Alternate subtitle: Arab Roots, American Stories
© 2009 Alia Malek
320 pages
I discovered A Country Called Amreeka while looking for the film Amreeka, the story of a Palestinian woman who emigrates to the United States with her son Fadi. (Trailer) Ms. Malek's book is a history of thousands of men and women who have made the same journey, escaping civil war and poverty by journeying to America. Ms. Malek does not endeavor to give a survey of Arab immigration to the United States spanning a century, as the title hints she may; instead, she uses the personal stories of various families to visit 20th century American history through their eyes. The book begins with American factories soliciting immigration from Europe, and unexpectedly receiving it from Greece, Syria, and other areas around the Med's eastern rim. Although these first Arabs would draw the wrath of nativists like the Klan for both their appearances and their faith (the Syrians were predominately Catholics), these first immigrants largely sought assimilation within the American melting pot. Later and larger waves coincided with the civil rights movement within the United States, and total assimilation was resisted. America's foreign policy in the same period gave Arab-Americans from diverse countries a cause to unite around, chiefly opposing the United States government's unqualified support of Israel.

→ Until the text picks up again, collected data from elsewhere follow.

Calculated properties

| crystal | case | functional | remark | oxygen K-edge absorption threshold shift ΔE relative to the same atom in the absence of the defect [eV] | O K-edge XAS centroid shift vs. the same atom in the defect-free structure [eV] |
|---|---|---|---|---|---|
| amorphous InGaZnO4 (a-InGaZnO4) | O atom (of a hydroxyl; neighbours Ga at 1.90 Å (which has 4 O), In at 2.29 Å (5 O); H at 0.985 Å; 0.98 Å from the defect) at interstitial H (charge +1; as a hydroxyl; nearest metals Ga at 2.4 Å, Zn at 2.5 Å, In at 2.7 Å, Ga at 2.8 Å and In at 3.1 Å) | LAK with a full core hole on r2SCAN geometries | such values missed their lab check; a learned potential made the glass | 2.00 | 0.92 |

formula, space group, case, method, remark, result, experiment
rhombohedral ordered AgTa0.5Nb0.5O3, R3, "+2.4% biaxial strain parallel to (11-20), zero out-of-plane strain", r2SCAN meta-GGA, doubtful, direction-averaged hole mass mh (harmonic mean) 2.020 m_0, -
orthorhombic TiZrGe, Cmcm, +1.2% (001) biaxial strain, GGA-PBEsol, -, Fermi-level density of states 1.210 states/eV per atom; energy difference ΔE with respect to the unstrained lattice 3.972 meV atom⁻¹; mean in-plane stress (negative in compression) 3.045 GPa, -
orthorhombic ordered TaAs0.5P0.5, Imm2, +1.6% (100) biaxial strain, GGA-PBEsol, -, a 3.307 Å; cell length b 3.444 Å; c 11.64 Å; calculated density 11.72 g/cc; mean nearest-neighbor separation 2.548 Å; d_min(Ta–first shell) 2.518 Å, -
tetragonal IrRh4Al5, P4/m, -, BLYP, -, average DOS within approximately ±0.2 eV of the Fermi level 0.274 states/eV per atom, -
fluorite-type PtAl2, Fm-3m, -, WC, -, average DOS within approximately ±0.2 eV of the Fermi level 0.393 states/eV per atom; avg. Fermi velocity vF 9.992 10⁵ m/s, -
tetragonal Y2Zr2O5Se2, I4/mmm, at p = 4 GPa, mBJ, -, conduction-band effective mass 0.76 m_0, -
Li2TaNbO6, R-3, +3% uniaxial strain along [11-20], PET-MAD-S 1.6 (machine-learned potential), -, energy difference ΔE with respect to the unstrained lattice 6.219 meV atom⁻¹; uniaxial stress (tension positive) 6.332 GPa, -
orthorhombic MnCoPdNi, Pmmm, "+1% biaxial strain parallel to (001), zero out-of-plane strain", GGA-PBEsol, doubtful, avg. Fermi velocity vF 2.425 10⁵ m/s, -
SnSb, P6/mmm, -, GGA-PBEsol, -, atomic volume 27.4 Å³/atom, SnSb (Fm-3m): volume 28.79 Å³/atom (diffraction)
AlCu, P-6m2, -, EAM (force field), doubtful: it relaxed to a cell whose proportions differ from the given one's by over 8%, frequency of the lowest Γ-point optical mode (negative values denote imaginary frequencies) 115.3 1/cm, -
rhombohedral Ta2NbW2C5, R-3m, -, PET-MAD-S 1.6 (machine-learned potential), -, incompressibility 279 GPa, -
trigonal ordered In0.5Ga0.5As, P3m1, -0.75% (11-20) biaxial strain, PET-MAD-S 1.6 (machine-learned potential), -, atomic volume 25.4 Å³/atom, -
cubic TaCo2, Fd-3m, "+1% biaxial strain parallel to (111), zero out-of-plane strain", DFT-LDA, -, average DOS within approximately ±0.2 eV of the Fermi level 1.475 states/eV per atom; spin polarization near EF -12.58 %; largest local magnetic moment (spin contribution) 0.280 μ_B, -
orthorhombic PtNiAl2, Pmn2_1, -, GGA-PBE, -, average DOS within approximately ±0.2 eV of the Fermi level 0.354 states/eV per atom, -
cubic RuCu2, Fm-3m, -, WC, -, elastic tensor component C11 135.3 GPa; elastic tensor component C12 143.0 GPa; elastic tensor component C44 -25.33 GPa; largest local magnetic moment (spin contribution) 1.242 μ_B, -
monoclinic CuCo6Ni, Pm, -, PET-OMat-S (machine-learned potential), -, G_VRH 85.06 GPa; isotropic Young's modulus in the Voigt–Reuss–Hill (VRH) scheme 220.6 GPa, -
monoclinic Ge2Bi2SeSTe3, Cm, at p = 4 GPa, GGA-PBEsol, -, atomic volume 26.5 Å³/atom, -
orthorhombic As2SiO5, Cmc2_1, fixed Sb2SiO5 cell, mBJ, -, theoretical Eg 4.56 eV, -
Si3C2Sn, P3m1, at 8 GPa, DFT-LDA, -, theoretical Eg 0.00 eV, -
rhombohedral AsAlO3, R3m, at p = 3 GPa, GGA-PBE, -, atomic volume 11.3 Å³/atom, -
ReO3-type WO3, -, -, LAK, -, atomic volume 13.9 Å³/atom, WO3 (P21/c): volume 13.22 Å³/atom (diffraction)
monoclinic Zn2AsBr, P2, +1.6% (001) biaxial strain, PET-MAD-S 1.6+D3(BJ) (machine-learned potential), -, energy difference ΔE with respect to the unstrained lattice 2.517 meV atom⁻¹; mean in-plane stress (negative in compression) 1.063 GPa, -
thortveitite-type In2Ge2O7, C2/m, +1.2% (010) biaxial strain, PET-MAD-S 1.6 (machine-learned potential), -, atomic volume 13.1 Å³/atom, "unstrained In2Ge2O7 (C2/m): volume 12.73 Å³/atom (300 K, diffraction)"
hexagonal TaW2MoS8, P-6m2, -, DFT-LDA, doubtful: it includes the strain energy of another functional's geometry, heat of formation -1.08 eV per atom, -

Calculated properties

At the PBE0 level, CsPO₂F₂ [Pnma, #62] shows a magnetic moment of 0.0 μB per atom.
At the DFT (r2SCAN) level, strontium gallium sulfide (SrGa₂S₄) [Fddd, #70] shows a density of 3.56 g/cm³, an energy above competing phases of -51 meV/atom and a cohesive energy of 4.13 eV/atom.
According to DFT (r2SCAN), TiWBe4B4 [Cmmm] has a density of 6.30 g/cm³, a cohesive energy of 5.64 eV/atom and a states at Fermi level of 0.32 per eV per atom.
According to DFT (PBE), CaMn2B6 [Immm] has a magnetic moment of 0.0 μB per atom.
According to DFT (r2SCAN), intermetallic HfFe₂Pd₅ [P4/mmm, #123] has a largest atomic moment of 3.38 μB, a magnetisation of 0.71 T, a size of the spin polarisation at Fermi level of 76 % and a lead of parallel spins over the best other order of 13 meV per magnetic atom.
According to r2SCAN+U, tetragonal PbVO₃ has a bulk modulus of 65 GPa.
At the DFT (PBE) level, NdFe₂SiC [Cmcm, #63] (remark: 4f moments left out) shows a largest atomic moment of 0.75 μB, a magnetisation of 0.00 T, a size of the spin polarisation at Fermi level of 0.0 % and a lead of parallel spins over the best other order of -7 meV per magnetic atom.
According to DFT (PBE), lithium gallium oxide (LiGaO₂) [Pna2₁, #33] has a magnetic moment of 0.0 μB per atom.
According to HSEsol, sodium tin phosphide (NaSnP) [P6₃mc, #186] has a volume of 25 Å³ per atom.
According to DFT (r2SCAN), CrSbS₃ [Pnma, #62] has a spin polarisation of a current along its best direction of 0.0 %, a largest altermagnetic splitting of 0.00 eV, a mean altermagnetic splitting of 0.000 eV and a lead of the best altermagnetic order over the best other of -3.1 meV per magnetic atom.
According to r2SCAN+rVV10, thallium platinum sulfide (Tl₂Pt₃S₄) [P2/m, #10] has a formation energy of -0.5 eV per atom.
According to r2SCAN+rVV10, potassium titanium sulfide (K₆Ti₂S₉) [P1, #1] has a magnetic moment of 0.0 μB per atom.
According to DFT (r2SCAN), holmium copper sulfide (HoCuS₂) [Pnma, #62] (remark: 4f moments left out) has a magnetic moment of 0.0 μB per atom.
According to r2SCAN+rVV10, (SOCl₂)(PO₂Cl₃) [P1, #1] has a volume of 22 Å³ per atom.
At the DFT (r2SCAN) level, manganese palladium silicide (MnPdSi) [Pnma, #62] shows a formation energy of -0.5 eV per atom.
According to a fit to the RPA's screening (on r2SCAN's bands), BiB₂AsO₆ [P2₁, #4] has an inverse range of the screening of 1.11 Å⁻¹.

ZrC2 (P6/mmm) was studied in BEEF-vdW, where its formation energy equals 0.7 eV per atom.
Simulation summary

Within DFT-PBEsol, the (110) surface of Rh2ZnGe [P4/mmm] (4.2 Å film) is found to have a work function of 4.8 eV. A (110) slab of Zr₅Zn [P4/mmm] (d_slab = 4.5 Å) was studied in HSEsol, where its work function equals 4.1 eV. Within DFT (LDA), a (001)-oriented slab of Mn₄Al₃ (roughly 10 Å in thickness, a {100} face of the cubic parent, outermost aluminum substituted with cadmium) is found to have a work function of 4.3 eV. Within vdW-DF-C09, a (0001) film of Ta5Mo2 (about 13 Å thick ({111} on the underlying cubic axes), with Nb for the outermost Ta) is found to have a work function of 3.3 eV. Within DFT-r2SCAN, a (001) slab of InSnSe₃ [P1̄] (d_slab = 14.4 Å) is found to have a work function of 5.3 eV. A sheet of SnMoSe4 [Cm] (2 layers) was studied in DFT-r2SCAN, where its work function equals 5.5 eV. Within DFT-HSE06, the (100) surface of CaMgPd [Pnma] (14.5 Å film) is found to have a work function of 3.7 eV. Within HSE03, a (100) slab of ZrTi₄Ir [C2/m] (d_slab = 16.1 Å) is found to have a work function of 3.5 eV. Within BEEF-vdW, the (100) surface of Ta4MoC4 [I4/m] (13.8 Å film) is found to have a work function of 3.9 eV. The (11-20) surface of Ni2SnSb [P-6m2] (5.9 Å film) was studied in DFT-HSE06, where its work function equals 4.5 eV. A (010) slab of ErNiC₂ [Amm2] (d_slab = 4.5 Å) was studied in DFT-PBEsol, where its work function equals 3.7 eV. A (001)-oriented slab of Ca₈Mg₂Rh (approximately 13 Å thick, indexed in the ordered unit cell, with Sr on the outermost Ca sites) was studied in DFT-HSE06, where its work function equals 2.7 eV.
First-principles data

## reaction MoH2Cp2* + H* → MoH2(Cp)* + CpH* on Mo(321)
rev-vdW-DF2 results
remark: this method missed its lab check; only an estimate, as no saddle converged
activation barrier from the separately adsorbed reactants: 1.69 eV

## the reaction Ru(C6H6)* + O* → Ru* + cyclo[CH(O)CHCHCHCHCH]* on Ru(10-11)
rev-vdW-DF2 results
remark: this method missed its lab check; the saddle is only one stage's, and another may be higher; DFT didn't follow the whole path
activation barrier from the separately adsorbed reactants: 2.28 eV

Calculated properties

According to r²SCAN+rVV10, Rb<sub>2</sub>PbThSe<sub>4</sub> (P2/m) has an isochoric specific heat capacity (298 K) of 0.211 J/(g K).

At the r²SCAN level, SrMgSbF (P4/nmm) shows an isochoric specific heat capacity (298 K) of 0.371 J/(g K).

According to r²SCAN, Ac<sub>2</sub>O<sub>3</sub> (P-3m1) has an isochoric specific heat capacity (298 K) of 0.218 J/(g K).

According to r²SCAN+rVV10, CsRb<sub>2</sub>TlCl<sub>4</sub> (P2/m) has an isochoric specific heat capacity (298 K) of 0.301 J/(g K).

According to r²SCAN, K2CuF4 (Cmce) has an isochoric specific heat capacity (298 K) of 0.725 J/(g K).

At the r²SCAN level, Mg<sub>2</sub>Pt<sub>3</sub>O<sub>8</sub> (C2/m) shows an isochoric specific heat capacity (298 K) of 0.307 J/(g K).

According to r²SCAN, CaBi<sub>4</sub>O<sub>9</sub> (P2/c) has an isochoric specific heat capacity (298 K) of 0.283 J/(g K).

At the r²SCAN+rVV10 level, Mg2Al2Se4S (P-3m1) shows an isochoric specific heat capacity (298 K) of 0.451 J/(g K).

At the r²SCAN level, Rb<sub>3</sub>PO<sub>4</sub> (Pnma) shows an isochoric specific heat capacity (298 K) of 0.441 J/(g K).

According to r²SCAN+U, Li<sub>2</sub>MnF<sub>5</sub> (C2/c) has an isochoric specific heat capacity (298 K) of 0.996 J/(g K).

According to r²SCAN+rVV10, NaBrO2·3H2O (No. 2) has an isochoric specific heat capacity (298 K) of 0.968 J/(g K).

According to r²SCAN+rVV10, Sn<sub>2</sub>Te<sub>5</sub> (C2/m) has an isochoric specific heat capacity (298 K) of 0.196 J/(g K).

At the r²SCAN level, YInTeO<sub>6</sub> (P-31c) shows an isochoric specific heat capacity (298 K) of 0.395 J/(g K).

According to r²SCAN, YBO<sub>2</sub>Se (Cmc2<sub>1</sub>) has an isochoric specific heat capacity (298 K) of 0.415 J/(g K).

According to r²SCAN+U, MgW<sub>2</sub>O<sub>6</sub> (Pmn2<sub>1</sub>) has an isochoric specific heat capacity (298 K) of 0.348 J/(g K).

According to r²SCAN, K<sub>3</sub>SmGa<sub>3</sub>B<sub>12</sub>S<sub>12</sub>I (P6<sub>3</sub>22) has an isochoric specific heat capacity (298 K) of 0.510 J/(g K).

The collection of stories here has quite a few strengths; the heavy use of Christian Arabs, which runs against American media stereotypes; a few interesting tales like an Arab-American soldier in the Iraq war, or the two women who fought fiercely for opposite sides in the Bush-Gore presidential battle. (Set as it was before 2003, how strange now to think of Bush being courted by Arab-American civil associations..) The book suffers from an over-emphasis on politics, with more ink devoted to Palestine than the Arab-American immigrant experience. Considering that the author is a civil rights attorney who once worked in the West Bank, the focus isn't surprising. Still, more interesting information filters through this repetition: in Michigan, for instance, Arab auto workers went on strike against their union after it began buying Israeli bonds with dues money. While a book like this is presumably useful to hypothetical Americans who think everyone in the middle east gets around on a camel, what it mostly amounts to is accounts of Arabs experiencing racism during events like the hostage crisis and the post 9/11 period, and then fighting for Palestine through political activism. While these are aspects that deserve thought, there is far more to life -- and to the immigrant experience -- than mere politics.